Picture of Chris Marshall

Christopher Marshall

  • Assistant Professor of Physics

PhD, University of Rochester, 2016

310 Bausch & Lomb Hall
(585) 275-0538
chris.marshall@rochester.edu

Website


Biography

Professor Marshall graduated from Carleton College in Northfield, Minnesota in 2010 with a BA in Physics. He first came to the University of Rochester in 2010 as a graduate student. He spent much of 2015 at Fermilab in Batavia, Illinois as a Visiting Scholar, and earned his Ph.D. in 2016. Marshall spent the next four years in Berkeley, California as a Chamberlain Fellow in the physics division at the Lawrence Berkeley National Laboratory. He returned to Rochester as an Assistant Professor in 2020.

 

Research Overview

Professor Marshall is an experimental high energy physicist. He is currently working on designing the Deep Underground Neutrino Experiment (DUNE), which will detect the flavor oscillations of neutrinos and antineutrinos as they travel 1300 km through the earth from Fermilab in Batavia, Illinois to an underground laboratory in Lead, South Dakota. The aim is to precisely measure the asymmetry between neutrino and antineutrino oscillations. If such an asymmetry exists, it could help explain why the Universe evolved to be made almost entirely of matter rather than antimatter. Marshall serves as the co-convener of the long-baseline physics working group of DUNE, and is actively involved in the design of the Near Detector at Fermilab. He collaborates with Professors Manly and McFarland on DUNE.

 

Professor Marshall also collaborates on the Daya Bay reactor neutrino experiment, which measures antineutrinos produced at a nuclear power plant in China. Daya Bay has made the world's most precise measurement of an important oscillation parameter called theta-13 by comparing measurements made with detectors located a few hundred meters from the rector cores with measurements made in identical detectors two kilometers away.
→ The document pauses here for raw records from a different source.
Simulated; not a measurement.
{"formula": "Fr4CmO4", "space_group": "C2/m", "property": "magnetic ordering temperature, exchange couplings and magnons", "method": {"name": "r²SCAN+rVV10 fit to collinear orders' energies, with a classical Monte Carlo", "program": "The DFT code and UppASD 6.0.2", "known_error": "Our tests had too few crystals with such spins to give its error."}, "notes": ["The couplings are from the energies of collinear orders, with the relaxed crystal held. 14 runs were made, in cells of up to 36 atoms. The k-meshes have 24 to 48 points.", "The Curie–Weiss temperature is much rougher than an ordering temperature, and can have the wrong sign where couplings compete.", "With the same couplings, quantum spins S would have mean-field and Curie–Weiss temperatures (S + 1)/S times as large as these classical ones.", "The remaining notes are on the crystal's structure and ground state.", "Nearly all the compounds of Cm and Fr from which the hull is built are copies of like elements' compounds, so a missing competing phase is likelier than usual.", "r²SCAN+rVV10 can choose the wrong magnetic order, or give one to a crystal that really has none."], "caution": "Some of these results are doubtful; see the notes after them.", "values": {"neel_temperature_K": null}, "structure": {"cell": {"a": 14.033, "b": 3.825, "c": 10.273, "beta": 122.53}, "sites": [["Fr", "4i", 0.2069, 0, 0.8081], ["Fr", "4i", 0.4065, 0, 0.6194], ["Cm", "2a", 0, 0, 0], ["O", "4i", 0.1434, 0, 0.2249], ["O", "4i", 0.4273, 0, 0.0682]], "relaxed_in": "r²SCAN+rVV10", "starting_structure": "a guess, made by putting other elements into another crystal's structure, with its cell estimated from like compounds, by learned potentials and a fit to DFT's volumes"}, "ground_state": {"method": "r²SCAN+rVV10", "program": "dft", "energy_above_hull_meV_per_atom": 0, "magnetic_order": "antiferromagnetic"}, "notes_on_the_results": {"notes": ["Because of the f moments of Cm, none of the figures below is given as a value.", "They are fitted to E = −Σ J e·e over pairs of unit vectors, so a positive J favours parallel spins. There are 4 couplings, out to 9.0 Å, which take in those of longer bonds. Of the couplings, 2 are too small to tell from none, and taken as none. The fit misses the energies by 0.15 meV per spin, where those energies span 11 meV per spin. So large a misfit could hide weak couplings that matter, so the results are rough. The spins are Cm 6.0 μB, by the orders' net moments. Spin–orbit coupling is left out, and the functional describes the f moments of Cm badly, so what follows may be far from the truth.", "The chief couplings in meV, each with the first atom's number of such neighbours and how their spins lie: Cm–Cm −5.10 (2 at 3.82 Å, opposed), +0.34 (4 at 8.99 Å, half opposed).", "All of one atom's couplings add up to: Cm +10.2 meV. In such a sum each counts as positive where it favours this order. In the model, parallel spins lie 9.5 meV per spin above this order, with the structure held.", "This order isn't quite stable in the model, but cooling it in UppASD finds nothing that is lower by a thousandth of its energy.", "In a classical Monte Carlo (UppASD) it orders at 3.7 K, against 39 K in mean field. In two directions or three the order has next to no stiffness against a slow twist, since its couplings are weak there, or cancel. The Monte Carlo's figure then rests on what little holds the order together, and on the shape of the sample that was simulated, so it isn't given as a value. Whether and where the real crystal orders would also depend on quantum fluctuations and on the anisotropy, which is left out. The Curie–Weiss temperature is −34 K for these classical spins.", "Magnons, by UppASD's linear spin-wave theory without anisotropy: their band is 3.6 meV wide, and long waves travel at 1.9 km/s in the fastest direction. The long waves' speed in the slowest direction couldn't be settled.", "The remaining notes are on the crystal's structure and ground state.", "At its size, the gap in r²SCAN+rVV10 is typically 20 to 40% too narrow, by our tests, and can be under half the real one."]}, "run_times": {"this_property": ["r²SCAN+rVV10 single point, 14 runs (spin-polarised): from 25 s (18 atoms, 42 k-points) to 4.7 min (36 atoms, 24 k-points) on 16 vCPUs, summing to 28 min.", "UppASD, classical Heisenberg Monte Carlo temperature scan with the model's ground state and spin waves (2 spins and 6 couplings per cell, supercells of some thousands of spins): 27 s on 16 vCPUs (Intel Xeon).", "Together these used 7.7 vCPU-hours."]}}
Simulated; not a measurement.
{"material": "amorphous Ge₃₄Si₃₁Se₃₅", "nominal_atomic_percent": {"Ge": 34.0, "Se": 35.0, "Si": 31.0}, "how_its_cells_were_made": "A learned potential (a NEP) cooled 6 melts of about 100 atoms (starting temperature 1200 K) at 0.7 K/ps, under 0.3 GPa, and another, PET-MAD, annealed them. VASP, in r²SCAN+rVV10 without spin, then relaxed each glass's atoms and volume at 0 K. The melts were cooled under a load, which was chosen to bring six trial glasses near their measured densities. So fast a quench leaves more disorder than a real glass has, and the composition may really crystallise or unmix.", "cell": "Number 1 of 6. One cell's values scatter about the glass's.", "atoms_in_the_cell": {"Ge": 34, "Se": 35, "Si": 31}, "structure": {"method": "A learned potential's quench, last relaxed in r²SCAN+rVV10 by our DFT code.", "cubic_cell_side_angstrom": 13.61, "positions_angstrom": {"Ge": [[7.21, 8.62, 11.2], [10.91, 6.76, 1.26], [5.49, 6.23, 0.58], [7.05, 10.36, 0.93], [3.8, 8.83, 2.39], [1.34, 11.58, 4.82], [7.63, 0.51, 2.0], [9.38, 9.76, 0.53], [9.82, 8.71, 2.71], [0.95, 10.56, 7.01], [12.83, 11.04, 3.58], [11.98, 0.78, 1.93], [3.58, 10.62, 4.09], [5.04, 5.33, 10.36], [4.19, 11.03, 11.42], [0.17, 5.84, 5.59], [6.16, 8.24, 1.86], [9.73, 0.31, 0.83], [12.0, 7.55, 5.68], [13.32, 2.17, 3.63], [7.92, 7.26, 3.39], [8.26, 4.86, 2.43], [7.3, 1.33, 5.5], [9.15, 10.79, 4.05], [7.31, 11.86, 2.87], [7.89, 7.64, 5.82], [1.98, 9.69, 0.81], [3.72, 8.63, 11.15], [5.04, 6.84, 8.44], [7.75, 5.38, 0.08], [7.37, 2.65, 3.32], [5.46, 7.14, 11.97], [0.01, 4.82, 3.24], [6.57, 10.8, 12.16]], "Se": [[9.51, 10.85, 7.9], [9.16, 1.32, 8.56], [11.7, 3.54, 10.08], [2.15, 7.73, 12.73], [6.46, 3.26, 6.86], [5.12, 0.71, 4.49], [5.74, 0.12, 0.54], [12.95, 1.25, 5.84], [13.39, 5.68, 12.52], [1.7, 7.7, 5.2], [13.02, 2.12, 0.16], [10.14, 4.29, 6.47], [10.22, 7.13, 8.85], [11.01, 12.22, 4.58], [2.26, 5.14, 2.36], [5.41, 1.57, 10.16], [6.61, 8.66, 8.88], [8.14, 12.52, 11.37], [11.67, 13.56, 10.66], [2.89, 1.0, 6.98], [0.22, 12.3, 8.49], [1.73, 0.95, 10.71], [0.38, 5.19, 7.93], [10.74, 4.38, 2.15], [5.99, 12.4, 8.26], [13.1, 9.65, 11.8], [12.81, 12.02, 1.22], [8.26, 4.67, 9.73], [1.95, 1.3, 3.37], [3.42, 2.98, 13.2], [2.86, 4.41, 10.0], [5.19, 3.31, 2.48], [4.81, 5.71, 4.69], [13.12, 7.61, 1.83], [2.72, 11.67, 13.18]], "Si": [[0.28, 7.55, 11.29], [3.1, 6.84, 3.61], [10.28, 1.78, 10.55], [6.19, 11.05, 6.4], [11.09, 3.29, 0.01], [10.37, 11.92, 11.57], [8.29, 10.01, 6.14], [11.38, 4.83, 11.94], [11.0, 9.27, 8.61], [3.11, 9.96, 7.83], [6.51, 3.52, 10.74], [12.99, 8.8, 7.51], [4.51, 9.48, 6.04], [12.07, 8.73, 3.54], [5.49, 12.09, 4.42], [9.46, 8.53, 12.04], [3.44, 2.44, 10.97], [7.33, 3.2, 12.88], [5.45, 2.36, 0.43], [2.95, 7.97, 8.98], [9.92, 6.59, 6.62], [10.62, 11.79, 0.28], [9.34, 1.96, 12.74], [9.76, 6.34, 12.72], [5.51, 7.31, 6.15], [0.67, 7.27, 8.88], [8.47, 3.41, 7.85], [1.37, 0.34, 5.36], [2.22, 13.38, 8.79], [3.93, 11.77, 9.09], [11.02, 9.8, 10.85]]}}, "density": {"method": "The volume that VASP's r²SCAN+rVV10 gave after the learned potential's quench.", "known_error": "It was about 4% under the measured density in 32 chalcogenide glasses and films.", "g_per_cm3": 4.02}, "thermal_conductivity": {"method": "Calculated by the harmonic theory of Allen and Feldman, in r²SCAN+rVV10 without spin, by our plane-wave PAW DFT code. That relaxed the cell's atoms again at its volume, to 0.003 eV/Å, and found its force constants by perturbation theory, at 300 eV and Γ. They were interpolated to 4×4×4 wavevectors. The long-ranged forces of the Born charges are left out in this cell, where the filled and empty levels at that k-point, which may be a defect's, lie within 0.5 eV, and the levels there are smeared by 0.05 eV. A mode's diffusivity sums its couplings to the others by the heat flux, and we gave that sum's delta function a Gaussian's standard deviation of 0.6 meV, which is four spacings of the lower half of the modes. The modes have Bose–Einstein statistics, and the structure is frozen at every temperature. Anharmonicity, the long free paths of sound waves, any electrons' heat and a film's interfaces are left out.", "known_error": "It usually reads low, and it failed its check on changes. For about 35 chalcogenide glasses and films at room temperature, it gave a median of about 0.75 of the measured value, and 0.6 to 1.15 for eight in ten. Most bulk selenides read about 0.7, as did Ge₂Sb₂Te₅, the best-measured film, while one laboratory's films and two Te-rich glasses mostly read high. It followed the changes among bulk Ge–Ga–Se glasses, but among like tellurides it did worse than assuming none. Other temperatures are unchecked, and many such glasses soften or crystallise below 600 K.", "at_300_k_w_per_m_k": 0.224, "along_x_y_and_z_at_300_k_w_per_m_k": [0.216, 0.223, 0.232], "by_temperature_w_per_m_k": {"100 K": 0.186, "150 K": 0.206, "200 K": 0.216, "250 K": 0.221, "300 K": 0.224, "400 K": 0.227, "500 K": 0.229, "600 K": 0.229}}, "run_times": ["r²SCAN+rVV10 relaxation, perturbation theory and Allen–Feldman sums in our DFT code (100 atoms): 578 s on 16 vCPUs (AMD EPYC)."]}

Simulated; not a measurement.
{"formula": "ZnS", "space_group": "R3m", "property": "relaxed structure and formation energy", "method": {"name": "r²SCAN", "program": "dft", "known_error": "On compounds other than oxides and halides in our tests, it missed measured formation enthalpies by 0.06 eV per atom and volumes by 1.6% on average. Its competing phases and elements may have used any of our builds. Put on one zero, their energies agreed within 0.13 meV per atom in nine of ten, but about one magnetic run in fifty ended in another state."}, "notes": ["A learned potential took the relaxation's first steps, and DFT finished it. No distortion of lower symmetry was looked for, except any that an order of spins or orbitals brings, so the crystal may be unstable against one.", "The hull is built from a list of measured and predicted phases of these elements, in the same method. Most of those were relaxed by a learned potential and then loosely by DFT, which in a few left the potential's cell as it was.", "A label such as Zn1 counts that element's sites, in the structure's order.", "A crystal with this formula and space group has been made, but this one began from another, predicted structure, and needn't have the same arrangement of atoms.", "The formation energy is relative to hcp Zn and orthorhombic S₈.", "The gap in r²SCAN is typically 20 to 30% too narrow, by our tests."], "values": {"formation_energy_eV_per_atom": -0.981, "energy_above_hull_meV_per_atom": 0, "cohesive_energy_eV_per_atom": 3.19, "band_gap_eV": 2.72, "gap_is_direct": true, "least_direct_gap_eV": 2.72, "density_g_per_cm3": 4.13, "volume_Å3_per_atom": 19.57, "magnetic_order": "none", "dimensions_of_bonding": 3, "is_polar": true, "nearest_neighbours_Å": {"Zn–S": 2.33}, "neighbours": {"Zn1, Zn2, Zn3, Zn4, Zn5, Zn6, Zn7 and Zn8": "4 S at 2.33 to 2.34 Å [ZnS₄ tetrahedron]", "S1, S2, S3, S4, S5, S6, S7 and S8": "4 Zn at 2.33 to 2.34 Å"}, "shortest_distances_of_other_pairs_Å": {"Zn–Zn": 3.81}, "lowest_mixture_of_other_formulas": [{"formula": "ZnS2", "space_group": "Pa-3", "share_of_atoms": 0.75, "formation_energy_eV_per_atom": -0.51, "structure_is_from": "the Materials Project"}, {"formula": "Zn", "share_of_atoms": 0.25}], "energy_above_that_mixture_meV_per_atom": -599}, "measured": ["Measured on ZnS (sphalerite, F-43m): band gap 3.6 eV.", "Measured on ZnS (zincblende, F-43m): band gap 3.54 eV (300 K, direct).", "Measured on ZnS (phase not stated): band gap 3.6 eV (300 K).", "Measured on ZnS (zincblende, F-43m): band gap 3.7 eV (300 K).", "Measured on ZnS (phase not stated): band gap 3.54 eV (bulk).", "Measured on ZnS (sphalerite, F-43m): band gap 3.8 eV (p-type).", "Measured on ZnS (phase not stated): cohesive energy 3.18 eV per atom (bulk 3D crystal).", "Measured on ZnS (phase not stated): cohesive energy 3.16 eV per atom.", "Measured on ZnS (zinc blende, F-43m): cohesive energy 609 kJ/mol, or 3.16 eV per atom.", "Measured on ZnS (hexagonal, P63mc): density 4.087 g/cm³ (298 K).", "Measured on ZnS (wurtzite, P63mc): density 4.1 g/cm³ (300 K).", "Measured on ZnS (hexagonal, P63mc): density 3980 kg/m³, or 3.98 g/cm³ (298 K).", "Measured on ZnS (phase not stated): formation enthalpy -1.068 eV/atom (298 K).", "Measured on ZnS (phase not stated): formation enthalpy -205.6 kJ/mol (298 K).", "Measured on ZnS (F-43m): formation enthalpy -205.98 kJ/mol, or -1.0674 eV/atom (298 K, more stable of two crystalline forms).", "Measured on ZnS (P63mc): volume 19.81 Å³/atom (diffraction).", "Measured on ZnS (10-layer polytype, P63mc): volume 19.76 Å³/atom (diffraction).", "Measured on ZnS (8-layer polytype, P63mc): volume 19.71 Å³/atom (diffraction)."], "structure": {"cell": {"a": 3.81, "c": 74.739}, "sites": [["Zn", "3a", 0, 0, 0], ["Zn", "3a", 0, 0, 0.0834], ["Zn", "3a", 0, 0, 0.2083], ["Zn", "3a", 0, 0, 0.2917], ["Zn", "3a", 0, 0, 0.4584], ["Zn", "3a", 0, 0, 0.5833], ["Zn", "3a", 0, 0, 0.7084], ["Zn", "3a", 0, 0, 0.8333], ["S", "3a", 0, 0, 0.0312], ["S", "3a", 0, 0, 0.1146], ["S", "3a", 0, 0, 0.2395], ["S", "3a", 0, 0, 0.3229], ["S", "3a", 0, 0, 0.4896], ["S", "3a", 0, 0, 0.6146], ["S", "3a", 0, 0, 0.7396], ["S", "3a", 0, 0, 0.8646]], "relaxed_in": "r²SCAN", "before_relaxation": {"source": "a calculated one from the Materials Project", "space_group": "R3m", "cell": {"a": 3.855, "c": 75.465}, "sites": [["Zn", "3a", 0, 0, 0], ["Zn", "3a", 0, 0, 0.0833], ["Zn", "3a", 0, 0, 0.2083], ["Zn", "3a", 0, 0, 0.2917], ["Zn", "3a", 0, 0, 0.4583], ["Zn", "3a", 0, 0, 0.5833], ["Zn", "3a", 0, 0, 0.7083], ["Zn", "3a", 0, 0, 0.8333], ["S", "3a", 0, 0, 0.0312], ["S", "3a", 0, 0, 0.1146], ["S", "3a", 0, 0, 0.2395], ["S", "3a", 0, 0, 0.3229], ["S", "3a", 0, 0, 0.4896], ["S", "3a", 0, 0, 0.6146], ["S", "3a", 0, 0, 0.7396], ["S", "3a", 0, 0, 0.8646]]}}, "notes_on_the_results": {"notes": ["Through its 4 S, each Zn shares corners with 12 Zn (Zn–S–Zn 109 to 110°).", "Another structure of this formula, a measured one (COD 9000107) in space group F-43m, lies 1 meV per atom below the crystal, which counts as a tie, and has nearly the same volume.", "No moments survive from a start with parallel spins.", "The band gap is direct, at Γ."]}, "run_times": {"relaxation_and_ground_state": ["The learned potential PET-MAD, first guess at the structure, which DFT may not use (16 atoms): 15 s on 4 vCPUs (AMD EPYC).", "r²SCAN single point, 2 runs (16 atoms): 22 s (169 k-points) and 35 s (49 k-points, spin-polarised) on 4 vCPUs (Intel Xeon).", "r²SCAN relaxation (16 atoms, 49 k-points, 4 steps): 22 s on 4 vCPUs (Intel Xeon).", "r²SCAN single point with band energies, 2 runs (16 atoms, 49 k-points): 24 s (bands at 8 k-points) and 49 s (bands at 38 k-points) on 4 vCPUs (Intel Xeon).", "Together these used 11 vCPU-minutes."]}}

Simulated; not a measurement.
{"formula": "Be2GeSiP4", "space_group": "I-4", "property": "point defect", "of": {"defect": "Al on Be's site", "site": ["Be", "2c", 0, 0.5, 0.25]}, "method": {"name": "HSE06 supercell at one k-point, with the atoms held where r²SCAN left them after a search in PBEsol, and corrected for its size", "program": "VASP 6.6.1, with our DFT code for the band gap and the permittivities, and pydefect 0.10.1 for the correction", "known_error": "Twenty donors' levels were 0.13 eV from measured ones on average, but the eight deeper than 0.1 eV were 0.3 off and the worst 1.2."}, "notes": ["Only the nearest neighbours are listed, so longer bonds may be left out.", "A shallow level's depth isn't the hybrid's own, since the model takes its mass and permittivity from the study in r²SCAN."], "caution": "Some of these results are doubtful; see the notes after them.", "values": {"host_band_gap_eV": 1.58, "stable_charges": [1, 0], "transition_levels": [{"charges": "+1/0", "above_valence_band_eV": 1.53, "below_conduction_band_eV": 0.04, "kind": "shallow donor"}]}, "structure": {"cell": {"a": 5.152, "c": 10.293}, "sites": [["Be", "2a", 0, 0, 0], ["Be", "2c", 0, 0.5, 0.25], ["Ge", "2b", 0, 0, 0.5], ["Si", "2d", 0, 0.5, 0.75], ["P", "8g", 0.2306, 0.2437, 0.1274]], "relaxed_in": "r²SCAN", "starting_structure": "a calculated one from the Open Quantum Materials Database"}, "ground_state": {"method": "r²SCAN", "program": "our DFT code", "energy_above_hull_meV_per_atom": 0, "magnetic_order": "none"}, "notes_on_the_results": {"notes": ["Charges from +1 to −1 were calculated, in a supercell of 48 atoms whose images lie 9.6 Å apart. There, at one mean-value k-point, away from Γ, VASP relaxed ten defect structures with PBEsol, and then, with r²SCAN, the best at each charge that the defect held. A relaxation stops, often at its first step in the second functional, once it is predicted to gain under 4 meV more in the first or 8 meV in the second, and that gain is counted. One that runs out of steps may have up to 50 meV left. The size correction (after Kumagai and Oba) uses a static permittivity of 10.2 to 10.6 by axis. Of two sites it is on the one that is lowest at a charge of +1, by 0.04 eV in PBEsol. Its other charges were started only there, and on another site its levels may differ.", "VASP then ran HSE06 on two of the defect's structures and on the perfect cell, with the atoms held. Those are the states that were stable in r²SCAN or might become so, and the hybrid hasn't tested any other charge. The valence-band top is the perfect cell's highest level, moved by r²SCAN's step from its k-point to the true top, and the gap of 1.6 eV is HSE06's by our DFT code.", "As the Fermi level rises through the gap, the defect's charge goes from +1 to 0. (+1/0) is shallow: no deeper state of its electron was found, and a hydrogen-like model with a calculated band mass of 0.35 free-electron masses binds it by roughly 0.044 eV. No negative state was found to be stable in the gap.", "Counting from the valence-band top, the study from r²SCAN's energies, in the same gap, has (+1/0) shallow, about 0.044 eV from the conduction-band bottom by a hydrogen-like model.", "At a charge of +1, it has 4 P at 2.32 Å, where Be had 4 P at 2.18 Å.", "At a charge of −1 the extra electrons spread widely from each of the search's usual starting structures that settled in PBEsol, whose conduction band lies too low. So three distorted starting structures were relaxed again at a k-point where that band lies 0.09 eV higher. None gave a settled structure with those electrons localised in the gap. A DX centre isn't ruled out.", "The remaining notes are on the crystal's structure and ground state.", "At its size, the gap in r²SCAN is typically 20 to 40% too narrow, by our tests, and can be under half the real one."]}, "run_times": {"this_property": ["Our DFT code, r²SCAN single point (8 atoms, 75 k-points): 7 s on 4 vCPUs (AMD EPYC).", "Our DFT code, HSE06 single point with band energies (8 atoms, 128 k-points, bands at 2 k-points): 36 s on 16 vCPUs (AMD EPYC).", "Our DFT code, r²SCAN single point with band energies (8 atoms, 128 k-points, bands at 4 k-points): 7 s on 4 vCPUs (AMD EPYC).", "Our DFT code, r²SCAN DFPT Γ-point phonons, permittivity and Born charges with their ground state (8 atoms, 128 k-points, 432-point k-mesh for the density and further k-points of its own for the field's response): 24 s on 16 vCPUs (AMD EPYC).", "pydefect, finite-size charge corrections, 11 runs: 2 to 3 s each on 4 vCPUs, summing to 28 s.", "Its runs, timed or not, include those on the perfect crystal, and the semilocal search for the defect's structures."]}}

Previously, Marshall worked on MINERvA, an experiment at Fermilab that studies the ways that neutrinos interact with matter. He wrote his Ph.D. thesis on charged kaon production by neutrinos. He led an analysis that observed an extremely rare process, charged-current coherent kaon production, for the first time. He has also worked on searches for proton decay, especially where the proton decays into a charged kaon, for which his thesis work is the primary experimental background.